In this visit to her home, it is revealed she left her native culture to marry Jake. Jake is bitter about her family, who he sees as having rejected him for being a ‘slave’. He was considered, within their cultural viewpoint, a ‘black’ but what Jake really is connects to the modern disfunction of the losers in modernity. All of the officials in the movie, including the police and the court officials, are white New Zealanders, and they are who decides everything important, including who gets state housing, who goes ‘on the dole’ meaning gets free money, and under what conditions the state can take children away from a dysfunctional family. Jake is an unemployed loser, and even Beth’s Maori family pegged him as trouble.

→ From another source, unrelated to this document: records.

Calculated properties

[PBEsol] orthorhombic AlLu2O7Ta (space group #63): harmonic average of the effective mass of holes over crystal directions = 1.671 m_e
[HSE06] tetragonal NbRh2 (space group #139): calculated band gap Eg = 0.00 eV
[rev-vdW-DF2] trigonal Hf2S2Se4Ta (space group #156): cell parameter a = 3.607 Å, length of lattice vector c = 18.21 Å, mass density = 7.427 g/cm3, average distance from each atom to its closest neighbor = 2.593 Å
[rVV10] orthorhombic CCl2F3I (space group #64): calculated band gap Eg = 1.81 eV
[AM05] tetragonal Cs2I5Rh (space group #123) (remark: doubtful): density of electronic states g(E) within roughly 0.2 eV on either side of the Fermi level = 1.329 states/eV per atom
[B3PW91] LaAlTiO5 (space group C2/c), +3% biaxial strain in the (001) plane: calculated band gap Eg = 5.39 eV
[SevenNet-l3i5+D3(BJ) (machine-learned potential)] monoclinic GdRbSSe (space group #10): average volume per atom = 28.9 Å³ per atom
[PET-OMat-S (machine-learned potential)] tetragonal Al2CoCu (space group #123), with the lattice vectors of RuCuAl2: lowest optical-branch frequency at the BZ center (negative for an imaginary mode) = 131.2 cm-1
[PBEsol] alpha-cristobalite-like CO2 (space group #92): harmonic average of the effective mass of holes over crystal directions = 1.403 m_e
[r2SCAN+rVV10] MoRhNi2 (space group P4/mmm): average volume per atom = 12.4 Å³ per atom
[rev-vdW-DF2] monoclinic MoRe2Te6 (space group #12), under an applied pressure of 4 GPa: density of electronic states g(E) within roughly 0.2 eV on either side of the Fermi level = 0.496 states/eV per atom
[PBEsol] Sn3Ge3SeS3Te2 (space group P1), P1 order with 50% unlike pairs (remark: doubtful: the cells may differ in a second way, such as a distortion that only some of them made, so their differences needn't come from the stated change): E − E(Cm ordering) = -0.258 meV atom⁻¹
[BLYP] tetragonal In3Pt (space group #139): average volume per atom = 24.6 Å³ per atom
[r²SCAN] In2AlS4 (space group I-4): formation energy = -0.80 eV per atom
[r²SCAN] pyrite-type NiP2: cell parameter a = 5.436 Å, mass density = 4.988 g/cm3, average distance from each atom to its closest neighbor = 2.205 Å; vs measured: a = 5.483 Å (pyrite, 298 K), density 4.7 g/cm³ (pyrite)
[PBEsol] rhombohedral CdO3Sn (space group #155), with the lattice vectors of ZnSnO3: electron effective mass m* = 0.21 m_e
[r2SCAN-L] rhombohedral CsO3RbSn2 (space group #166), +2.4% shear, axes [1-100] and [0001]: harmonic average of the effective mass of holes over crystal directions = 0.279 m_e, strain energy per atom = 0.813 meV atom⁻¹, σ_shear = 0.367 GPa
[PBEsol] fluorite HfO2: average volume per atom = 10.7 Å³ per atom; vs measured: volume 11.15 Å³/atom (diffraction)
[r²SCAN] fcc Ni, under uniaxial strain of -1.5% in the [111] direction: density of electronic states g(E) within roughly 0.2 eV on either side of the Fermi level = 1.295 states/eV per atom, average Fermi velocity = 3.376 10⁵ m/s, spin polarization near the Fermi level = -78.15 %, max. atomic spin moment ms = 0.734 μB, strain energy per atom = 2.841 meV atom⁻¹, applied uniaxial stress (σ > 0 for tension) = -5.521 GPa; vs measured: unstrained Ni (Fm-3m): ordered moment 0.62 μB (for Ni, neutron scattering)
[PBEsol+DMFT] monoclinic B4Co3Fe (space group #6), under uniaxial strain of -1.5% in the [010] direction: max. long-lived d moment (PM state) = 0.575 μB, maximum short-time (τ = 0) d-shell moment = 1.771 μB, quasiparticle mass enhancement factor m*/mb = 1.635
[HSE06] monoclinic HfO4V (space group #12): minimum first-shell coordination distance d_min of V = 1.661 Å, maximum distance from V to its first-shell neighbors = 1.661 Å
[SG4] rhombohedral La3Pd2Pt7 (space group #166): average volume per atom = 18.7 Å³ per atom
[HSE06] NiAs-type MgS: calculated direct band gap = 4.690 eV, energy difference ΔE with respect to the zincblende phase = 5.56 meV atom⁻¹
[LDA] tetragonal MnRbTe2 (space group #119): average volume per atom = 30.8 Å³ per atom
[PBEsol] MgAgHg2Te4 (space group Ama2): formation energy = -0.23 eV per atom
[HSE06] B1-MoN (space group #225): calculated band gap Eg = 0.00 eV; vs measured: band gap 0 eV (B1, a metal, no gap)
[r²SCAN] tetragonal Cu2GeTe4Zn (space group #82), under an applied pressure of 1.5 GPa: average volume per atom = 26.5 Å³ per atom
[PBEsol+DMFT] CrPt3 (space group P63/mmc): max. long-lived d moment (PM state) = 3.187 μB, maximum short-time (τ = 0) d-shell moment = 3.526 μB
[HSE06] Hg2Zn3SSe4 (space group R3m): cell parameter a = 4.121 Å, length of lattice vector c = 50.79 Å, mass density = 6.304 g/cm3, average distance from each atom to its closest neighbor = 2.485 Å
[r²SCAN] monoclinic BaFe2O14P4 (space group #15) (remark: not the ground state; doubtful: it includes the strain energy of another functional's geometry): formation energy = -2.44 eV per atom
[HSE06] MgCoPb (space group P4/nmm): bulk modulus K = 69 GPa
[HSE06+D3] triclinic Cl4GaHg (space group #2), under uniaxial strain of -1.2% in the [100] direction: calculated band gap Eg = 3.94 eV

A bit of New Zealand history is in order here. The British explorer James Cook discovered New Zealand in 1769 but it wasn’t until 1841 that the British formerly launched a colony there. They had to conquer the locals, the native Māori, which they did after decades of negotiation and battle, but a few decades later, other Pacific Islanders were brought in to do labor under conditions that could easily be called slavery. Jake, we can assume, was from this cohort of the population, and perhaps Beth’s family looked down on him for his heritage, but he proved their observations of his low character to be spot on.
Beth believes herself to be Māori, but she has strong Anglo-British features. There was clearly mixing going on in New Zealand history. Jake describes himself as ‘black,’ but he is marginally different from her, and so the complex ethnic mix in New Zealand is a driving force in the film. The complex social structure of New Zealand is a driving force in the story.
The family dynamic, however, is stark and simple and it is all driven by Jake. Over the course of the film, Jake does not change in the least; he doesn’t like ‘lippy’ women, he thinks his two older boys have moved away or been seized by the state because they’ve been spoiled by their mother, he enjoys drinking and songs with his mates, and he has no professional career of note. Beth found him to be charming enough to spend 18 years with him and have five of his kids, but when one of Jake’s friends rapes the middle child, 13-year-old Grace, Beth finally snaps out of her stupor. When Grace hangs herself, Beth is determined to return the girl to her ancestral homeland for burial and take the kids with her. She is returning to the Maori culture, after having realized that living on the bottom of the Anglo industrial culture, where Jake has found a sodden comfortable spot and so many of the decedents of the warrior class of Māori and other Pacific Islanders have landed, is a death sentence for her children.
Rena Owens delivers a great performance as Beth, but the film is owned by Temuera Morrison as Jake Heke. His performance earned him the role of Boba Fete in the Star Wars movie and he’s been busy with that ever since.
This movie holds up very well after nearly 30 years, and demonstrates that the clash between tribalism and modernity spanned the globe.